Jones again quoted Green’s book about the incident, “Was there any thing in the abstract possession of money, houses, or lands, that could, for one moment, be weighed against it? She thought not.”

‘Heart set upon the perishable things of earth’

What makes Jones’ version of the Elleanor Eldridge story is that, rather than being the passive victim of a grave injustice, Eldridge was fiercely determined to get back the land and money she lost in a land deal gone bad and enlisted Green and other women of Providence to raise the money and level of indignation to succeed.

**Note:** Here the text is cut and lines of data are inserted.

1. BeAg2SiTe4 (space group I-42m): MACE-MPA-0 (machine-learned potential) elastic stiffness constant C44 17.05 GPa, Poisson's ratio (Voigt–Reuss–Hill average) 0.351, polycrystalline longitudinal elastic wave velocity vl 3.340 km s⁻¹, speed of sound (shear waves, polycrystal) 1.601 km s⁻¹, elastic Debye temperature θD 174.7 K
2. HfMoSi2C4 (space group P3m1): MACE-MPA-0 (machine-learned potential) (remark: doubtful: it relaxed to a cell whose proportions differ from the given one's by over 8%) elastic stiffness constant C44 40.05 GPa, Poisson's ratio (Voigt–Reuss–Hill average) 0.359
3. Ni5CuP (space group P4/mmm): SevenNet-l3i5 (machine-learned potential) elastic stiffness constant C44 81.40 GPa, Poisson's ratio (Voigt–Reuss–Hill average) 0.347, polycrystalline longitudinal elastic wave velocity vl 5.733 km s⁻¹, speed of sound (shear waves, polycrystal) 2.772 km s⁻¹, elastic Debye temperature θD 412.2 K
4. HgPbSTe (space group R3m): SevenNet-0 (machine-learned potential) elastic stiffness constant C44 2.22 GPa, Poisson's ratio (Voigt–Reuss–Hill average) 0.404
5. Sr6CSeCl6 (space group P4/mmm), in the unit cell of Sr6CTeCl6: SevenNet-0 (machine-learned potential) elastic stiffness constant C44 11.10 GPa, Poisson's ratio (Voigt–Reuss–Hill average) 0.267, polycrystalline longitudinal elastic wave velocity vl 4.130 km s⁻¹, speed of sound (shear waves, polycrystal) 2.330 km s⁻¹, elastic Debye temperature θD 244.1 K
6. Pb2AlNbO6 (space group Fm-3m), in the unit cell of Ba2AlNbO6: DFT (r2SCAN) elastic stiffness constant C44 107.1 GPa, Poisson's ratio (Voigt–Reuss–Hill average) 0.269, polycrystalline longitudinal elastic wave velocity vl 5.634 km s⁻¹, speed of sound (shear waves, polycrystal) 3.167 km s⁻¹, elastic Debye temperature θD 450.0 K
7. CoPd3Ni4 (space group I4/mmm): EAM (force field) elastic stiffness constant C44 80.33 GPa, Poisson's ratio (Voigt–Reuss–Hill average) 0.348, polycrystalline longitudinal elastic wave velocity vl 4.714 km s⁻¹, speed of sound (shear waves, polycrystal) 2.274 km s⁻¹, elastic Debye temperature θD 326.7 K
8. BaAgAl3 (space group I4mm): PET-OMat-S (machine-learned potential) elastic stiffness constant C44 38.70 GPa, Poisson's ratio (Voigt–Reuss–Hill average) 0.266, polycrystalline longitudinal elastic wave velocity vl 4.362 km s⁻¹, speed of sound (shear waves, polycrystal) 2.462 km s⁻¹, elastic Debye temperature θD 283.3 K
9. NiAg6Al (space group P4/mmm): EAM (force field) elastic stiffness constant C44 51.39 GPa, Poisson's ratio (Voigt–Reuss–Hill average) 0.351
10. PdGe4 (space group P3121): PET-OMat-S (machine-learned potential) elastic stiffness constant C44 25.09 GPa, Poisson's ratio (Voigt–Reuss–Hill average) 0.379, polycrystalline longitudinal elastic wave velocity vl 3.886 km s⁻¹, speed of sound (shear waves, polycrystal) 1.717 km s⁻¹, elastic Debye temperature θD 216.1 K
11. WRu3CoSi5 (space group P4mm): PET-OMat-S (machine-learned potential) elastic stiffness constant C44 83.25 GPa, Poisson's ratio (Voigt–Reuss–Hill average) 0.333, polycrystalline longitudinal elastic wave velocity vl 6.171 km s⁻¹, speed of sound (shear waves, polycrystal) 3.091 km s⁻¹, elastic Debye temperature θD 443.3 K
12. CoCu15 (space group P-6m2): SevenNet-0 (machine-learned potential) elastic stiffness constant C44 38.54 GPa, Poisson's ratio (Voigt–Reuss–Hill average) 0.368, polycrystalline longitudinal elastic wave velocity vl 4.713 km s⁻¹, speed of sound (shear waves, polycrystal) 2.156 km s⁻¹, elastic Debye temperature θD 317.7 K
13. ScInSe2 (space group P-3m1): DFT (r2SCAN) elastic stiffness constant C44 15.26 GPa, Poisson's ratio (Voigt–Reuss–Hill average) 0.291, polycrystalline longitudinal elastic wave velocity vl 3.777 km s⁻¹, speed of sound (shear waves, polycrystal) 2.049 km s⁻¹, elastic Debye temperature θD 229.9 K
14. ordered Cd0.4Hg0.6Te (space group I-4m2): PET-OMat-S+D3(BJ) (machine-learned potential) elastic stiffness constant C44 18.03 GPa, Poisson's ratio (Voigt–Reuss–Hill average) 0.364, polycrystalline longitudinal elastic wave velocity vl 2.813 km s⁻¹, speed of sound (shear waves, polycrystal) 1.302 km s⁻¹, elastic Debye temperature θD 133.5 K
15. AgInSe2 (space group P42/m): SevenNet-0 (machine-learned potential) elastic stiffness constant C44 0.46 GPa, Poisson's ratio (Voigt–Reuss–Hill average) 0.316
16. ZrFeRhTl (space group F-43m): DFT (r2SCAN) elastic stiffness constant C44 93.68 GPa, Poisson's ratio (Voigt–Reuss–Hill average) 0.301, polycrystalline longitudinal elastic wave velocity vl 4.945 km s⁻¹, speed of sound (shear waves, polycrystal) 2.640 km s⁻¹, elastic Debye temperature θD 345.5 K
17. Mn3Fe2Co2 (space group R3m): MEAM (force field) elastic stiffness constant C44 44.78 GPa, Poisson's ratio (Voigt–Reuss–Hill average) 0.355, polycrystalline longitudinal elastic wave velocity vl 5.496 km s⁻¹, speed of sound (shear waves, polycrystal) 2.607 km s⁻¹, elastic Debye temperature θD 384.2 K
18. Tl2IrBr5 (space group P4/mmm): MACE-MPA-0 (machine-learned potential) elastic stiffness constant C44 2.22 GPa, Poisson's ratio (Voigt–Reuss–Hill average) 0.320, polycrystalline longitudinal elastic wave velocity vl 1.782 km s⁻¹, speed of sound (shear waves, polycrystal) 0.916 km s⁻¹, elastic Debye temperature θD 93.13 K
19. Cd2NiO3 (space group P-3m1): SevenNet-l3i5 (machine-learned potential) elastic stiffness constant C44 44.94 GPa, Poisson's ratio (Voigt–Reuss–Hill average) 0.369, polycrystalline longitudinal elastic wave velocity vl 5.429 km s⁻¹, speed of sound (shear waves, polycrystal) 2.470 km s⁻¹, elastic Debye temperature θD 360.6 K
20. Mo4AlGeC2 (space group P-6m2), in the unit cell of Nb4AlGeC2: PET-OMat-S (machine-learned potential) elastic stiffness constant C44 59.04 GPa, Poisson's ratio (Voigt–Reuss–Hill average) 0.295, polycrystalline longitudinal elastic wave velocity vl 5.023 km s⁻¹, speed of sound (shear waves, polycrystal) 2.711 km s⁻¹, elastic Debye temperature θD 367.6 K
21. ordered In0.8Ga0.2Sb (space group I-4): PET-OMat-S (machine-learned potential) elastic stiffness constant C44 25.61 GPa, Poisson's ratio (Voigt–Reuss–Hill average) 0.289, empirical Vickers hardness estimate 2.807 GPa, polycrystalline longitudinal elastic wave velocity vl 3.412 km s⁻¹, speed of sound (shear waves, polycrystal) 1.860 km s⁻¹, elastic Debye temperature θD 188.5 K
22. In2Al3As4Bi (space group I-4m2): PET-MAD-S 1.6 (machine-learned potential) elastic stiffness constant C44 40.02 GPa, Poisson's ratio (Voigt–Reuss–Hill average) 0.282, polycrystalline longitudinal elastic wave velocity vl 4.376 km s⁻¹, speed of sound (shear waves, polycrystal) 2.410 km s⁻¹, elastic Debye temperature θD 267.2 K
23. HfMnAg (space group I4mm): MACE-MPA-0 (machine-learned potential) (remark: doubtful: it relaxed to a cell whose proportions differ from the given one's by over 8%) elastic stiffness constant C44 65.07 GPa, Poisson's ratio (Voigt–Reuss–Hill average) 0.317, polycrystalline longitudinal elastic wave velocity vl 3.798 km s⁻¹, speed of sound (shear waves, polycrystal) 1.966 km s⁻¹, elastic Debye temperature θD 251.6 K
24. Ta5WCo4 (space group P4/mmm): EAM (force field) elastic stiffness constant C44 86.56 GPa, Poisson's ratio (Voigt–Reuss–Hill average) 0.380, polycrystalline longitudinal elastic wave velocity vl 3.961 km s⁻¹, speed of sound (shear waves, polycrystal) 1.745 km s⁻¹, elastic Debye temperature θD 239.0 K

So, why hasn’t the formidable Elleanor Eldridge become an icon of civil rights and the women’s movement? Jones’ book shed some light on that as well:

“Yet Eldridge never conformed to northern whites’ views of the suffering slave, and even some dedicated abolitionists found fault with the book itself and with her insistent prodding for money. In New Bedford, after hearing her [Eldridge herself] speak, one audience member opined that the book might have been more effective ‘had it been written in the plain common sense style in which the subject of it narrates it.’”

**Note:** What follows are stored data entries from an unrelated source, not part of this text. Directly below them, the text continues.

Computed values

r²SCAN run on tetragonal Mg₂IrPd [P4/mmm, #123] finished: colour CIELAB (L*) = 84, colour CIELAB (a*) = -1, colour CIELAB (b*) = 4, colour CIELAB (C*) = 4
r²SCAN run on tetragonal ScNi₂P₂ [P4/nmm, #129] finished: colour CIELAB (L*) = 80, colour CIELAB (a*) = -3, colour CIELAB (b*) = 2, colour CIELAB (C*) = 4
r²SCAN run on tetragonal Y₃Au₂Zn [P4/mmm, #123] finished: colour CIELAB (L*) = 73, colour CIELAB (a*) = -1, colour CIELAB (b*) = 7, colour CIELAB (C*) = 7
r2SCAN+rVV10 run on monoclinic LiAgBr₃ [Cc, #9] finished: colour CIELAB (L*) = 48, colour CIELAB (a*) = 3, colour CIELAB (b*) = 19, colour CIELAB (C*) = 19
r²SCAN run on CaCu4Zn [F-43m] finished: colour CIELAB (L*) = 83, colour CIELAB (a*) = -1, colour CIELAB (b*) = 6, colour CIELAB (C*) = 6
r2SCAN+rVV10 run on monoclinic Co₃PdSe₈ [C2/m, #12] finished: colour CIELAB (L*) = 77, colour CIELAB (a*) = 0.00, colour CIELAB (b*) = -1, colour CIELAB (C*) = 1
r²SCAN run on hexagonal ScHf₃Ti₂ [P-62m, #189] finished: colour CIELAB (L*) = 80, colour CIELAB (a*) = -1, colour CIELAB (b*) = -1, colour CIELAB (C*) = 1
r²SCAN run on hexagonal ThGa₂ [P6/mmm, #191] finished: colour CIELAB (L*) = 78, colour CIELAB (a*) = 3, colour CIELAB (b*) = 3, colour CIELAB (C*) = 4
r²SCAN run on rhombohedral PdAu₆Zn₈ [R-3, #148] finished: colour CIELAB (L*) = 89, colour CIELAB (a*) = 1, colour CIELAB (b*) = 7, colour CIELAB (C*) = 7
r²SCAN run on rhombohedral YMg₂Au₄Zn [R-3m, #166] finished: colour CIELAB (L*) = 83, colour CIELAB (a*) = 4, colour CIELAB (b*) = -3, colour CIELAB (C*) = 5
r²SCAN run on tetragonal Zn₂InGa₂ [P4/mbm, #127] finished: colour CIELAB (L*) = 97, colour CIELAB (a*) = 0.00, colour CIELAB (b*) = 0.00, colour CIELAB (C*) = 0.00
r²SCAN run on U [Cmcm] finished: colour CIELAB (L*) = 86, colour CIELAB (a*) = -1, colour CIELAB (b*) = 1, colour CIELAB (C*) = 1
r²SCAN run on Zr3CuAl3Ge2 [P-62m] finished: colour CIELAB (L*) = 79, colour CIELAB (a*) = -4, colour CIELAB (b*) = 3, colour CIELAB (C*) = 5
r2SCAN+rVV10 run on Y2TeSe [P63/mmc] finished: colour CIELAB (L*) = 75, colour CIELAB (a*) = -2, colour CIELAB (b*) = 21, colour CIELAB (C*) = 21
r²SCAN run on SrAu9Bi2 [R-3m] finished: colour CIELAB (L*) = 79, colour CIELAB (a*) = -1, colour CIELAB (b*) = 3, colour CIELAB (C*) = 3
r²SCAN run on ScHfPd2 [Fm-3m] finished: colour CIELAB (L*) = 74, colour CIELAB (a*) = 1, colour CIELAB (b*) = 35, colour CIELAB (C*) = 35
r2SCAN+rVV10 run on Sn2Bi2Po5 [P-3m1] finished: colour CIELAB (L*) = 92, colour CIELAB (a*) = -1, colour CIELAB (b*) = -1, colour CIELAB (C*) = 2
r²SCAN run on tetragonal Ta₂RhAu [P4mm, #99] finished: colour CIELAB (L*) = 78, colour CIELAB (a*) = -1, colour CIELAB (b*) = -2, colour CIELAB (C*) = 2
r²SCAN run on orthorhombic RhPt₃Ge₂ [Pmc2₁, #26] finished: colour CIELAB (L*) = 77, colour CIELAB (a*) = 3, colour CIELAB (b*) = 3, colour CIELAB (C*) = 4
r²SCAN run on hexagonal Zr₃C₂S [P6₃/mmc, #194] finished: colour CIELAB (L*) = 72, colour CIELAB (a*) = 3, colour CIELAB (b*) = 12, colour CIELAB (C*) = 12
r²SCAN run on monoclinic Ca₂Ir₂Zn₃Al [Cm, #8] finished: colour CIELAB (L*) = 81, colour CIELAB (a*) = -1, colour CIELAB (b*) = 1, colour CIELAB (C*) = 2
r²SCAN run on rhombohedral Ca₂Ni₂Zn₁₅ [R-3m, #166] finished: colour CIELAB (L*) = 85, colour CIELAB (a*) = 1, colour CIELAB (b*) = 1, colour CIELAB (C*) = 1
r²SCAN run on orthorhombic LaCu₅Si₃ [Cmcm, #63] finished: colour CIELAB (L*) = 79, colour CIELAB (a*) = -2, colour CIELAB (b*) = 5, colour CIELAB (C*) = 5
r²SCAN run on CoRh2Ir [I-4m2] finished: colour CIELAB (L*) = 90, colour CIELAB (a*) = -1, colour CIELAB (b*) = 1, colour CIELAB (C*) = 2
r²SCAN run on orthorhombic PbPdO₂ [Imma, #74] finished: colour CIELAB (L*) = 65, colour CIELAB (a*) = -1, colour CIELAB (b*) = -2, colour CIELAB (C*) = 2
r2SCAN+rVV10 run on orthorhombic Sn₂SbTe₄ [Cmmm, #65] finished: colour CIELAB (L*) = 82, colour CIELAB (a*) = 1, colour CIELAB (b*) = -4, colour CIELAB (C*) = 4
r²SCAN run on cubic NiAlAs [F-43m, #216] finished: colour CIELAB (L*) = 73, colour CIELAB (a*) = 3, colour CIELAB (b*) = -6, colour CIELAB (C*) = 6
r2SCAN+rVV10 run on Sn5PSe4 [I4/mmm] finished: colour CIELAB (L*) = 85, colour CIELAB (a*) = -2, colour CIELAB (b*) = -2, colour CIELAB (C*) = 3
r²SCAN run on tetragonal Pd₆AlTe [P4/mmm, #123] finished: colour CIELAB (L*) = 83, colour CIELAB (a*) = 1, colour CIELAB (b*) = 1, colour CIELAB (C*) = 1
r²SCAN run on orthorhombic CaCoGe₂ [Cmcm, #63] finished: colour CIELAB (L*) = 69, colour CIELAB (a*) = 7, colour CIELAB (b*) = 5, colour CIELAB (C*) = 9
r²SCAN run on hexagonal La₂PtIn₃ [P6₃/mmc, #194] finished: colour CIELAB (L*) = 81, colour CIELAB (a*) = -1, colour CIELAB (b*) = 4, colour CIELAB (C*) = 4
r²SCAN run on ScNi [Pnma] finished: colour CIELAB (L*) = 79, colour CIELAB (a*) = 2, colour CIELAB (b*) = 6, colour CIELAB (C*) = 6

Jones also gives us a glimpse at Eldridge’s “people skills.” The story of how Eldridge was maneuvered out of a piece of property in Providence was not confined to Rhode Island. William Lloyd Garrison had ambivalent feelings about Eldridge and Green.

“In late 1838 Garrison confided in a letter to one of his friends in Providence that he found Eldridge’s appeals grating. She was, he felt, ‘in affluent circumstances.’ And he found ‘her heart set upon the perishable things of earth,’ rather than devoted to more principled matters.”

Unlike the bruised slave, she was not an obvious or appropriate object of charity. Furthermore, she had an outsized sense of her own self-importance, according to Garrison, owing to “bad advisers [presumably Whipple], who have led her to think that her case is one of national importance, and that abolitionists universally would bestir themselves mightily on her behalf!”

Moreover, he worried that even his hallowed name couldn’t induce people to buy “The Memoirs of Elleanor Eldridge.” “Meanwhile, even his public endorsement had failed to move more than forty copies of the two hundred books he had in his office. Her promise ‘to return shortly, and bring another

trunk full with her’ filled him with dread.”

The central thesis of Jones’ book is that racism in America was more the product of economic circumstances and competition for scarce jobs among the laboring classes; a condition that capitalists did little to discourage.

Whether you accept her thesis or not, you will be enthralled with the historic characters she enlists to make her point. She proves that race is no way a measure of the intelligence of men but she also shows us what we lost when we embraced the idea of racial differences among human beings. For better or worse, Elleanor Eldridge could have been the Donald Trump of her time.